Munir is as raw as they come, and many fans grow frustrated at him for that. But it's part of the learning process, and given his young age, Munir had a good campaign. His goalscoring return was too poor for a forward of his quality - only one goal. But let's be fair to the kid. He's still just a teenager, and his experience prior to last season was beyond limited. He had just made his Barcelona B debut a few months before being thrust into Lucho's system, and hoping he would have anywhere near the impact of Luis Suarez is basically impossible. This season was all about growth for him, which is fine - as long as it goes somewhere in the coming years.
Sandro may not have as much potential as Munir, but he's much more of the finished article at the moment. His return - 4 goals in 12 appearances - was by no means spectacular, but it was good. And he did score a very important goal in a 1-0 win over Villarreal. Unlike Munir, Sandro spent a whole season at Barcelona B before 2014-15, and it showed. Let's not sell Sandro short either, he's also quite young and only likely to get better. An encouraging start.

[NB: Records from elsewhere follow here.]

Machine-learning estimates, not calculations

{"formula": "TiAl(101) (P4/mmm) on Pd2B(101) (Pnnm)", "xc": "ML-r2SCAN+rVV10", "work of separation per unit area [J m-2]": 4.09}
{"formula": "ZrTe(11-20) (P-6m2) on In(001) (I4/mmm)", "xc": "ML-r2SCAN+rVV10", "work of separation per unit area [J m-2]": 1.32}
{"formula": "TaP(001) (I41md) on K2Se(110) (Fm-3m)", "xc": "ML-r2SCAN+rVV10", "remark": "this method failed a lab check: work of separation", "work of separation per unit area [J m-2]": 1.19}
{"formula": "Fm-3m CaF2(111) on I41/amd LuPO4(100)", "xc": "ML-r2SCAN+rVV10", "work of separation per unit area [J m-2]": 1.07}
{"formula": "Co2MnGe(110) (Fm-3m) on CaI2(0001) (P-3m1)", "xc": "ML-r2SCAN+rVV10", "remark": "this method failed a lab check: work of separation", "work of separation per unit area [J m-2]": 0.36}
{"formula": "ZrB2(10-11) (P6/mmm) on WC(10-11) (P-6m2)", "xc": "ML-r2SCAN+rVV10", "work of separation per unit area [J m-2]": 3.86}
{"formula": "NbSe3(10-1) (P21/m) on Zn(0001) (P63/mmc)", "xc": "ML-r2SCAN+rVV10", "work of separation per unit area [J m-2]": 0.43}
{"formula": "TiSi2(010) (Cmcm) on Ac2O3(0001) (P-3m1)", "xc": "ML-r2SCAN+rVV10", "remark": "this method failed a lab check: work of separation", "work of separation per unit area [J m-2]": 1.73}
{"formula": "Sr(001) on MoN(10−11) (δ-MoN structure)", "xc": "ML-r2SCAN+rVV10", "remark": "this method has passed no lab check, and failed one on pairs that react", "interface separation energy [J m-2]": 1.92}
{"formula": "Pm-3n V3Sb(100) on Pm-3m ZrRu(100)", "xc": "ML-r2SCAN+rVV10", "work of separation per unit area [J m-2]": 4.48}
{"formula": "NdMg2(111) (Fd-3m) on Tc(0001) (P63/mmc)", "xc": "ML-r2SCAN+rVV10", "work of separation per unit area [J m-2]": 3.11}
{"formula": "NbIr(110) (P4/mmm) on Bi2TeO5(100) (Aem2)", "xc": "ML-r2SCAN+rVV10", "remark": "this method failed a lab check: work of separation", "work of separation per unit area [J m-2]": 2.18}
{"formula": "Pm-3m VRh3(100) on P63/mmc Ta4AlC3(0001)", "xc": "ML-r2SCAN+rVV10", "work of separation per unit area [J m-2]": 5.84}
{"formula": "Ag3Sn(001) (Pmmn) on SrGa4(112) (I4/mmm)", "xc": "ML-r2SCAN+rVV10", "work of separation per unit area [J m-2]": 1.3}
{"formula": "HfGeO4(001) (I41/a) on LiBr(100) (Fm-3m)", "xc": "ML-r2SCAN+rVV10", "work of separation per unit area [J m-2]": 0.38}
{"formula": "CuInTe2(110) (I-42d) on BN(110) (F-43m)", "xc": "ML-r2SCAN+rVV10", "work of separation per unit area [J m-2]": 0.31}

To the reader: each result here is what a machine-learned model estimates the named functional would give, not a calculation or measurement. Some random noise has been added.

The work of separation (relaxed, with the impurity staying on whichever surface gives the lower energy) for Sr-terminated SrHfO3 (010) coated with Ir (111), with a sheet density of 4.0e14 S atoms per cm² at the boundary (remark: not checked against measurements), according to ML-r2SCAN meta-GGA, is 0.2 J m-2.
Question: For a film of Re (0001) on YVO4 (100) with Al at a dose of 5.6e14 cm^-2 at the interface (remark: this method failed a lab check: a work of adhesion's change between two substrates), what is the relaxed separation work in ML-r²SCAN+rVV10? Answer: 1.1 J m-2.
This section concerns the Al3Sc (111)/C54-type TiSi2 (111) junction incorporating F impurities at 1.3e15 cm⁻² (remark: this method has passed no lab check, and failed one on pairs that react), whose relaxed work of separation (cost per unit area of detaching the film, with the impurity on the more favourable face) in ML-r²SCAN+rVV10 is 0.6 J m-2.
Going by ML-r²SCAN+rVV10, the work of adhesion (energy per area to part the interface into relaxed surfaces, leaving the impurity where the energy is lower) for Pd (001) on W-terminated W2B (001) with N at a dose of 6.5e14 cm^-2 between them (remark: this method has passed no lab check, and failed one on pairs that react) should be 3.24 J m-2.

Surrogate-model predictions

[estimated DFT-HSE06] β-Ga2O3 (C2/m), Be on Ga's site next to interstitial F: binding energy ((Be_Ga-Fᵢ)′ formed from Be_Ga′ + Fᵢ×, positive = bound) = 0.62 eV
[ML-predicted DFT-HSE06] bixbyite In₂O₃ (No. 206), Mnᵢ–Coᵢ complex: binding energy (Fermi level in the middle of the gap, positive = bound) = -1.08 eV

These calculated values have been blurred a little, so none is exact

We ran approximate DFT (r2SCAN) on Sb diffusing interstitially in Ge (1+ charge state) and found that its 3D migration barrier is 0.61 eV.
When Ti migration by the interstitial mechanism in Y3Al5O12 (space group Ia-3d) (garnet, charge +2, unpaired electrons: 2) is calculated with approximate DFT (r2SCAN), the 3D migration barrier is 0.49 eV.
When Ti migration by the interstitial mechanism in HfSiO4 (space group I41/amd) (zircon-type, charge +4) is calculated with approximate DFT (r2SCAN) (remark: r2SCAN's barrier changed by +0.55 eV from the smaller supercell to the larger, so it may not be converged in the cell's size), the migration barrier height along [0 0 1] is 1.48 eV.
We ran approximate DFT (r2SCAN) on La diffusing interstitially in 3C-SiC (3+ charge state) and found that its 3D migration barrier is 3.4 eV.
We ran approximate DFT (r2SCAN) on Ta diffusing interstitially in bixbyite Y<sub>2</sub>O<sub>3</sub> (5+ charge state) (remark: r2SCAN's barrier changed by -0.42 eV from the smaller supercell to the larger, so it may not be converged in the cell's size; In r2SCAN a form with the displaced host atom further from the guest, or the host further rearranged, lies up to 0.8 eV below the lowest compact form) and found that its 3D migration barrier is 1.89 eV.
When Pd diffusing interstitially in ZnO (neutral charge state) is calculated with approximate DFT (r2SCAN), the 3D migration barrier is 1.42 eV.
We ran approximate DFT (r2SCAN) on Fe migration by the interstitial mechanism in SiO2 (space group P3221) (α-quartz, charge +1, unpaired electrons: 3) and found that its migration barrier height along [0 0 1] is 0.06 eV.
When Ar diffusing interstitially in orthorhombic YF<sub>3</sub> (neutral charge state) is calculated with approximate hybrid DFT (HSE06) (remark: In r2SCAN another form that isn't compact lies up to 0.2 eV below the one that the barrier counts from), the migration barrier height along [0 1 0] is 0.64 eV.
When diffusion of Ga-site Zn via Ga vacancies in GaN (4- charge state) is calculated with approximate DFT (r2SCAN) (remark: The guest and the vacancy have formal charges of one sign, so they may repel, and be kept together only by the definition), the migration energy in the (0 0 1) plane is 2.5 eV.
When Be diffusing interstitially in AlAs (2+ charge state) is calculated with approximate DFT (r2SCAN), the 3D migration barrier is 0.76 eV.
Machine-learning estimates, not calculations

When the As-Ta pair (As_Hf–Ta_Hf) in baddeleyite-type HfO₂ is calculated with surrogate DFT-HSE06, the binding energy Eb (Fermi level at the host's own trapped hole's level, energy cost of separating the pair) is 0.03 eV.
When Mg on Si's site next to interstitial O in alpha-quartz SiO2 (space group P3221) is calculated with surrogate DFT-HSE06, the binding energy Eb ((Mg_Si-Oᵢ)⁰ formed from Mg_Si⁰ + Oᵢ⁰, energy cost of separating the pair) is 2.5 eV.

Adama brings a lot of excitement, especially because of his physique and dribbling ability. He's got potential by the bucket, though of course he is also quite unpolished, like Munir. He only made 2 appearances, though he did score his first goal of his first-team career. Lucho either doesn't quite trust him yet or thinks he's better served by getting more regular playing time away from the first team, and a loan may beckon.